— YOUR TASK —
All of the lines below should be printed again exactly as they are.

— STORED DATA —
◇ ◇ ◇ ◇

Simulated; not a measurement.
{"material": "amorphous Nb₁O₁.₅₂N₀.₆₅ on monolayer MoTe₂", "family": "amorphous insulators on monolayer channels", "design": {"channel": "MoTe2", "host": "Nb", "guest": null, "share": 0.5, "nitrogen": 0.3}, "what": "one periodic stack of amorphous Nb₁O₁.₅₂N₀.₆₅ and monolayer MoTe₂, with two interfaces", "formula": "Mo12Nb44H8N30O69Te24", "method": "A stack is periodic, with one perfect trigonal prismatic sheet of 12 formula units between the two faces of a film of the insulator. The film was melted and quenched alone by the learned potential PET-MAD, with every mass set to 25 u, and four hydrogens on each face, which extra anions balance (two H₂O in an oxide). Restraints kept it within 21 Å, the anions apart, and each hydrogen on an anion near its face. That potential, with D3's dispersion, laid the sheet on the film and set the stack's height. Then r²SCAN+rVV10 relaxed its atoms for up to about eight steps at Γ, and r²SCAN at one other k-point lined up the sheet and the film's middle by the potentials at their atoms. The insulator's edges are medians over 6 cells of the glass alone, which PET-MAD quenched and r²SCAN relaxed. They are from PBE0 with 1/ε∞ of exact exchange, in one snapshot of PET-MAD's zero-point and 300 K vibrations. The sheet is cut from the 2H crystal, as r²SCAN+rVV10 relaxes that. Its edges are the free sheet's in HSE06, each moved as spin–orbit coupling moves r²SCAN's. The code is our DFT code, but for the crystal, the spin–orbit shifts and the glass's ε∞, which are VASP's.", "check_against_measurements": {"summary": "This method failed its check, against 20 barriers for holes by photoemission on MoS₂ and WS₂ of one or more layers. A change of insulator was 1.31 eV off (root mean square), where 0.5 was allowed and predicting no change gives 1.28. The values were 1.0 eV off, and the worst, one each of TiO₂ and ZnO, 2.5 eV. Three changes of channel on silica were 0.95 eV off, against 0.57. Six conduction edges by internal photoemission were from 0.4 eV too low to 1.4 eV too high. These figures are from before hydrogen was tethered to the anions in the melt. The channel's gap, which the barrier for electrons subtracts, is unchecked, as are the density, the permittivity and the bonds.", "properties": {}}, "caveats": ["The barriers rest on the dipoles of the film's faces, which the potential and the assumed amount of hydrogen set, and the standard errors leave that out. The potential feels no long-range field, and nothing keeps a film unpolarised. So a stack's barriers are for the film's middle, between faces whose own can differ by 2 eV. An insulator that is grown on a sheet may meet it quite differently, and its screening of the sheet's gap isn't included.", "A stack has a gap if r²SCAN gives it over 0.3 eV at its one k-point. The others are averaged in, and the mean is unsound if they are the majority.", "By our own rule, a cell is partly crystallised if its cations' strongest Bragg peak is over half a perfect crystal's. Glassy ones have 0.15 to 0.4 of it, and some lie between.", "The hybrid's gaps of these glasses can miss those of real films by about 2 eV either way. Silica's is 9.9 eV against a measured 8.9 (Afanas'ev and Stesmans, 2000).", "The quick quench leaves defects in some films, such as molecules of water, or silicon with under four anions."], "this_stack": {"electron_barrier_ev": -0.2, "hole_barrier_ev": 2.431, "r2scan_gap_at_one_k_point_ev": 0.122}, "mean_of_all_stacks": {"electron_barrier_ev": -0.351, "hole_barrier_ev": 2.582, "percent_with_a_gap": 81.25}, "partly_crystallised": false, "strongest_bragg_peak_of_the_cations": 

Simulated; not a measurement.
{"pair": "V–Ba", "atomic_numbers": [23, 56], "series": ["Short-range repulsion between V and another atom", "Short-range repulsion between Ba and another atom"], "about": "The energy of two neutral atoms as they're pushed together, over that of the separate atoms in the same method. It sets how an ion scatters and slows in plasma etching, sputtering and implantation. Each value is that of the lowest electronic state found with the nuclei at rest. A real collision can be too fast to stay in that state, and can eject electrons, and in a solid the neighbours change the last few eV.", "method": "All-electron calculations in PySCF, spin-unrestricted, with scalar relativity (spin-free X2C), Gaussian nuclei, density fitting and no spin–orbit coupling. The basis is Dyall's uncontracted all-electron triple-zeta one, to which we added even-tempered diffuse functions, and d and f functions in its gaps. It has no counterpoise correction. Of the functionals, r²SCAN is the main one, and only ωB97M-V has a term for dispersion.", "search": "At each distance r²SCAN searched the spins and the numbers of filled σ, π, δ and φ orbitals, in the like double-zeta basis, with real orbitals and the symmetry C2v. It moved one electron at a time, tried the neighbouring distances' configurations and orbitals, and tried opposite spins on the two atoms. The other methods ranked up to twelve of its configurations within 2 eV of its lowest, in that basis. Its own lowest few and each of theirs were then run in the triple-zeta basis, where each method gives its lowest. They all start from r²SCAN's orbitals, so they can miss a state that it puts higher or lacks, as where Hartree–Fock would part the two spins further, or slide into another of the same symmetry. For each free atom, up to eight within 2 eV were run in every method. A d-block atom was also run from every high-spin filling of its s and d orbitals, and of their hybrids. Under about 100 eV, Hartree–Fock then made a like search of its own for the pair, and gives the lower of its two results. MP2 and CCSD(T) weren't run on that search's states.", "correlated_methods": "CCSD(T) is unrestricted MP2 in the triple-zeta basis, plus the difference between CCSD(T) and MP2 in the double-zeta one, without its highest empty orbitals. For the pair it's the lowest over the configurations that are lowest in r²SCAN, ωB97M-V or MP2. A run with an amplitude over 0.6 has broken down, and isn't counted, for the pair or for an atom. CCSD(T) also needs the same Hartree–Fock determinant in both bases. So under 100 eV it isn't given where a jump in the difference between their MP2 correlation energies suggests otherwise, as at about 0.2% of points. MP2 and CCSD(T) correlate the outer 33 of the 79 electrons, and are given only at distances where a gap still lies between those and the rest. In MP2 tests of four heavy pairs that freeze shallow shells, that raised the repulsion by up to 4% at 20 to 110 eV, and by up to 16% at a few eV.", "formulas": "ZBL, Kr–C and Molière aren't calculations of this pair. They're the general screened Coulomb formulas that simulators of sputtering and implantation use, with the last two on Firsov's screening length, as in SDTrimSP's manual (Mutzke et al., report IPP 2019-02).", "numerical_checks": "A sample of 87 pairs was searched again, about twice as widely. Atoms with open d shells are the hardest to search, and there is one such atom in 38 of those pairs, and two in 13. Of the sample's 1810 distances, the second search was over 0.05 eV lower at 5 (at worst by 0.08 eV, for Mg–La at 2.2 Å, or 4% of its energy of 2.11 eV), and the first at 4 (at worst by 0.12 eV, for Br–Zr at 2 Å, or 7.1% of its energy of -1.67 eV). At 24 test geometries of 12 pairs, a much finer grid, exact integrals on the same density, and dropping fewer nearly dependent functions each moved r²SCAN's repulsion by at most 0.004 eV, and at most 0.7%.", "lab_check": "This sort of pair hasn't been checked against measurements, which we have only for pairs of noble gases. Pairs of noble gases missed our check against 26 curves of 14 pairs, which were fitted to the scattering of fast beams between 1954 and 1974, and mostly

◇ ◇ ◇ ◇

— SOLUTION TO THE PROBLEM —
Simulated; not a measurement.
{"material": "amorphous Nb₁O₁.₅₂N₀.₆₅ on monolayer MoTe₂", "family": "amorphous insulators on monolayer channels", "design": {"channel": "MoTe2", "host": "Nb", "guest": null, "share": 0.5, "nitrogen": 0.3}, "what": "one periodic stack of amorphous Nb₁O₁.₅₂N₀.₆₅ and monolayer MoTe₂, with two interfaces", "formula": "Mo12Nb44H8N30O69Te24", "method": "A stack is periodic, with one perfect trigonal prismatic sheet of 12 formula units between the two faces of a film of the insulator. The film was melted and quenched alone by the learned potential PET-MAD, with every mass set to 25 u, and four hydrogens on each face, which extra anions balance (two H₂O in an oxide). Restraints kept it within 21 Å, the anions apart, and each hydrogen on an anion near its face. That potential, with D3's dispersion, laid the sheet on the film and set the stack's height. Then r²SCAN+rVV10 relaxed its atoms for up to about eight steps at Γ, and r²SCAN at one other k-point lined up the sheet and the film's middle by the potentials at their atoms. The insulator's edges are medians over 6 cells of the glass alone, which PET-MAD quenched and r²SCAN relaxed. They are from PBE0 with 1/ε∞ of exact exchange, in one snapshot of PET-MAD's zero-point and 300 K vibrations. The sheet is cut from the 2H crystal, as r²SCAN+rVV10 relaxes that. Its edges are the free sheet's in HSE06, each moved as spin–orbit coupling moves r²SCAN's. The code is our DFT code, but for the crystal, the spin–orbit shifts and the glass's ε∞, which are VASP's.", "check_against_measurements": {"summary": "This method failed its check, against 20 barriers for holes by photoemission on MoS₂ and WS₂ of one or more layers. A change of insulator was 1.31 eV off (root mean square), where 0.5 was allowed and predicting no change gives 1.28. The values were 1.0 eV off, and the worst, one each of TiO₂ and ZnO, 2.5 eV. Three changes of channel on silica were 0.95 eV off, against 0.57. Six conduction edges by internal photoemission were from 0.4 eV too low to 1.4 eV too high. These figures are from before hydrogen was tethered to the anions in the melt. The channel's gap, which the barrier for electrons subtracts, is unchecked, as are the density, the permittivity and the bonds.", "properties": {}}, "caveats": ["The barriers rest on the dipoles of the film's faces, which the potential and the assumed amount of hydrogen set, and the standard errors leave that out. The potential feels no long-range field, and nothing keeps a film unpolarised. So a stack's barriers are for the film's middle, between faces whose own can differ by 2 eV. An insulator that is grown on a sheet may meet it quite differently, and its screening of the sheet's gap isn't included.", "A stack has a gap if r²SCAN gives it over 0.3 eV at its one k-point. The others are averaged in, and the mean is unsound if they are the majority.", "By our own rule, a cell is partly crystallised if its cations' strongest Bragg peak is over half a perfect crystal's. Glassy ones have 0.15 to 0.4 of it, and some lie between.", "The hybrid's gaps of these glasses can miss those of real films by about 2 eV either way. Silica's is 9.9 eV against a measured 8.9 (Afanas'ev and Stesmans, 2000).", "The quick quench leaves defects in some films, such as molecules of water, or silicon with under four anions."], "this_stack": {"electron_barrier_ev": -0.2, "hole_barrier_ev": 2.431, "r2scan_gap_at_one_k_point_ev": 0.122}, "mean_of_all_stacks": {"electron_barrier_ev": -0.351, "hole_barrier_ev": 2.582, "percent_with_a_gap": 81.25}, "partly_crystallised": false, "strongest_bragg_peak_of_the_cations": 

Simulated; not a measurement.
{"pair": "V–Ba", "atomic_numbers": [23, 56], "series": ["Short-range repulsion between V and another atom", "Short-range repulsion between Ba and another atom"], "about": "The energy of two neutral atoms as they're pushed together, over that of the separate atoms in the same method. It sets how an ion scatters and slows in plasma etching, sputtering and implantation. Each value is that of the lowest electronic state found with the nuclei at rest. A real collision can be too fast to stay in that state, and can eject electrons, and in a solid the neighbours change the last few eV.", "method": "All-electron calculations in PySCF, spin-unrestricted, with scalar relativity (spin-free X2C), Gaussian nuclei, density fitting and no spin–orbit coupling. The basis is Dyall's uncontracted all-electron triple-zeta one, to which we added even-tempered diffuse functions, and d and f functions in its gaps. It has no counterpoise correction. Of the functionals, r²SCAN is the main one, and only ωB97M-V has a term for dispersion.", "search": "At each distance r²SCAN searched the spins and the numbers of filled σ, π, δ and φ orbitals, in the like double-zeta basis, with real orbitals and the symmetry C2v. It moved one electron at a time, tried the neighbouring distances' configurations and orbitals, and tried opposite spins on the two atoms. The other methods ranked up to twelve of its configurations within 2 eV of its lowest, in that basis. Its own lowest few and each of theirs were then run in the triple-zeta basis, where each method gives its lowest. They all start from r²SCAN's orbitals, so they can miss a state that it puts higher or lacks, as where Hartree–Fock would part the two spins further, or slide into another of the same symmetry. For each free atom, up to eight within 2 eV were run in every method. A d-block atom was also run from every high-spin filling of its s and d orbitals, and of their hybrids. Under about 100 eV, Hartree–Fock then made a like search of its own for the pair, and gives the lower of its two results. MP2 and CCSD(T) weren't run on that search's states.", "correlated_methods": "CCSD(T) is unrestricted MP2 in the triple-zeta basis, plus the difference between CCSD(T) and MP2 in the double-zeta one, without its highest empty orbitals. For the pair it's the lowest over the configurations that are lowest in r²SCAN, ωB97M-V or MP2. A run with an amplitude over 0.6 has broken down, and isn't counted, for the pair or for an atom. CCSD(T) also needs the same Hartree–Fock determinant in both bases. So under 100 eV it isn't given where a jump in the difference between their MP2 correlation energies suggests otherwise, as at about 0.2% of points. MP2 and CCSD(T) correlate the outer 33 of the 79 electrons, and are given only at distances where a gap still lies between those and the rest. In MP2 tests of four heavy pairs that freeze shallow shells, that raised the repulsion by up to 4% at 20 to 110 eV, and by up to 16% at a few eV.", "formulas": "ZBL, Kr–C and Molière aren't calculations of this pair. They're the general screened Coulomb formulas that simulators of sputtering and implantation use, with the last two on Firsov's screening length, as in SDTrimSP's manual (Mutzke et al., report IPP 2019-02).", "numerical_checks": "A sample of 87 pairs was searched again, about twice as widely. Atoms with open d shells are the hardest to search, and there is one such atom in 38 of those pairs, and two in 13. Of the sample's 1810 distances, the second search was over 0.05 eV lower at 5 (at worst by 0.08 eV, for Mg–La at 2.2 Å, or 4% of its energy of 2.11 eV), and the first at 4 (at worst by 0.12 eV, for Br–Zr at 2 Å, or 7.1% of its energy of -1.67 eV). At 24 test geometries of 12 pairs, a much finer grid, exact integrals on the same density, and dropping fewer nearly dependent functions each moved r²SCAN's repulsion by at most 0.004 eV, and at most 0.7%.", "lab_check": "This sort of pair hasn't been checked against measurements, which we have only for pairs of noble gases. Pairs of noble gases missed our check against 26 curves of 14 pairs, which were fitted to the scattering of fast beams between 1954 and 1974, and mostly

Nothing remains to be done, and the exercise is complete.